SI425, Fall 2017

Lab 1: Twitter Hashtag Segmentation

Due date: the start of lab time, Aug 31

Motivation

This lab will take strings of continuous characters and segment them into words. Segmenting text is an important task for many foreign languages, such as Chinese and Arabic. Even in English where whitespace typically separates its words, genres like social media often mash words together into incomprehensible (to computers, at least) strings. Hashtags are one particular example: #segmentingisfun.

Objective

You are given a set of hashtags. Your goal is to segment them into tokens using an English dictionary and the MaxMatch algorithm in your textbook.

#bigbangtheory -> big bang theory
#chickensoup -> chicken soup
#running -> running
#30times -> 30 times
#neverstop -> never stop

I am providing you two incomplete source files: Segment.java and Evaluate.java. Your task is to fill in the missing code.

Code Setup and Data

We will use the Eclipse IDE for most labs. This course will create larger projects with multiple Java files, and an IDE greatly assists you. Please follow the Eclipse setup and installation instructions. You won't have to do this again for future labs.

Starter Java code is provided, as well as hashtag data. Make sure you can access the following directories:
/courses/nchamber/nlp/lab1/java/ : the Java code provided for this lab
/courses/nchamber/nlp/lab1/data/ : the data sets used in this lab

Create a lab1 directory in your local space, and copy /courses/nchamber/nlp/lab1/ to it (cp -R /courses/nchamber/nlp/lab1 lab1). We use ant in this class to compile our java code. Ant requires a build script, build.xml, which you can already find in the java directory. Just type ant from within the java/ directory, and it will compile. Make sure it compiles without error. The java/src/usna/segment/ directory contains the main files. You will edit Segment.java and Evaluate.java for this lab. You will use Levenshtein.java as helper code.

Setting up Eclipse: I suggest using Eclipse as your IDE. You may use whatever you want to write your Java code. Open Eclipse. Click File->New->Project->"Java Project from Existing Ant Buildfile". Browse to find the build.xml file in your new lab1 directory. Click Finish. You are ready to go! Open up Segment.java to see where you will place your code.

Run the code: I've provided two run scripts, run-segment and run-evaluate for your convenience. These are just bash scripts (take a peek in them to see that they just make basic java calls). From your local directory lab1/java/ enter:

run-segment max ../data/bigwordlist.txt ../data/hashtags-train.txt

You're just calling the Segment.java main function and giving it two paths to text files. If everything is working, there will be no errors, and no output...because you haven't filled in the functions yet!
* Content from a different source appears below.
According to PBE0, InNb3O9 (P2_1, #4) has a band gap by PBE0 of 5.05 eV. At the GW (G₀W₀@r²SCAN) level, 9R perovskite BaSiO3 (start: r²SCAN) shows a theoretical band gap of 6.4 eV. According to DFT (r2SCAN), B1 ZnS(331) surface (remark: perhaps lowered by a distortion) has a surface energy of 0.3 J/m2. At the DFT (r2SCAN) level, La3Ag4Si4 (Immm, #71) shows a density of 6.60 g/cm³, an energy above competing phases of 29 meV/atom, a cohesive energy of 4.36 eV/atom and a states at Fermi level of 0.42 per eV per atom. According to DFT (r2SCAN), Ag5Au3S4 (P1, #1) has a volume of 23 Å³/atom. At the a fit to the RPA's screening (on r²SCAN's bands) level, SnSe2 (P21/c) shows an inverse range of the screening of 1.12 Å⁻¹. At the DFT (r2SCAN) level, Sr6ScGa(BO3)6 (R-3, #148) shows an electronic permittivity by r2SCAN of 3.12. According to DFT (r2SCAN), GeSi2O6 (C2, #5) has a theoretical least direct gap of 5.65 eV. According to HSE06+D3, beta-As2Te3 (R-3m) has a net moment of 0.0 μB/atom. At the r²SCAN+rVV10 level, the (0001) surface of Sc2S (R-3m) shows a work function of 4.1 eV. According to DFT (r2SCAN), BiSc6Se3 (P2_1/m, #11) has a shear modulus of 32 GPa and a Young's modulus of 83 GPa. According to r²SCAN+rVV10, Rb3GdBr6 (C2) has a volume of 43 Å³/atom. According to DFT (r2SCAN), K3PdHg2(112) surface (Immm, #71) (remark: perhaps lowered by a distortion) has a surface energy of 0.1 J/m2. According to r²SCAN, against HSE06's band edges, interstitial O in Cd4SeS3 (Pmn21) has a defect's donor level, below the conduction-band bottom of 1.37 eV and a defect's deepest level, from the nearer band edge of 0.64 eV. According to r²SCAN+rVV10, InSn2S4 (P2_1/m, #11) has a density of 5.03 g/cm³, an energy above competing phases of 60 meV/atom, a cohesive energy of 3.65 eV/atom and a states at Fermi level of 0.12 per eV per atom. According to DFT (r2SCAN), Ca2Pt3Sn5(102) surface (Pnma, #62) has a surface energy of 0.8 J/m2.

Data files: finally, look in lab1/data and you will see a dictionary file, bigwordlist.txt. You will also see two dataset files hashtags-train.txt and hashtags-dev.txt. These are discussed below.

Part One: MaxMatch

Implement the MaxMatch algorithm as described in your textbook, Jurafsky/Martin. Briefly, the algorithm starts from the first character and finds the longest matching known English word. It then continues from the end of that word, repeating the lookup. You obviously will need an English dictionary. Use the one on the shared drive at /courses/nchamber/nlp/lab1/bigwordlist.txt. It contains a list of words and how often they occurred in a large corpus. Note the list is very noisy (as much of NLP is).

Implement MaxMatch in Segment.java. You should implement it inside the maxMatch(String filename) method. This method should simply output your segmentation guesses, one per line, and nothing else. Do not output the hashtag character, but just your segmented words (as in the Objective section example above). Run it on the provided list of hash tags at /courses/nchamber/nlp/lab1/hashtags-train.txt. The code is easy to run: java Segment max <dictionary-path> <hashtags-path>. I also provided a script run-segment.

You then need to subjectively study your output. Answer the following questions. You'll want to scan through your output and see what kinds of errors have appeared:

  1. When MaxMatch is incorrect, what types of failures do you see and what causes each? List at least 3 different types of errors that you observe with an example for each.

Part Two: Empirical Evaluation

We now want to objectively evaluate our performance. Part Two has you compute a score for your system. Note that the lab directory also has the files hashtags-dev.txt and hashtags-dev-gold.txt. These contain more tags, but also the correct answers (gold tags). You will now compare your system's output to gold answers.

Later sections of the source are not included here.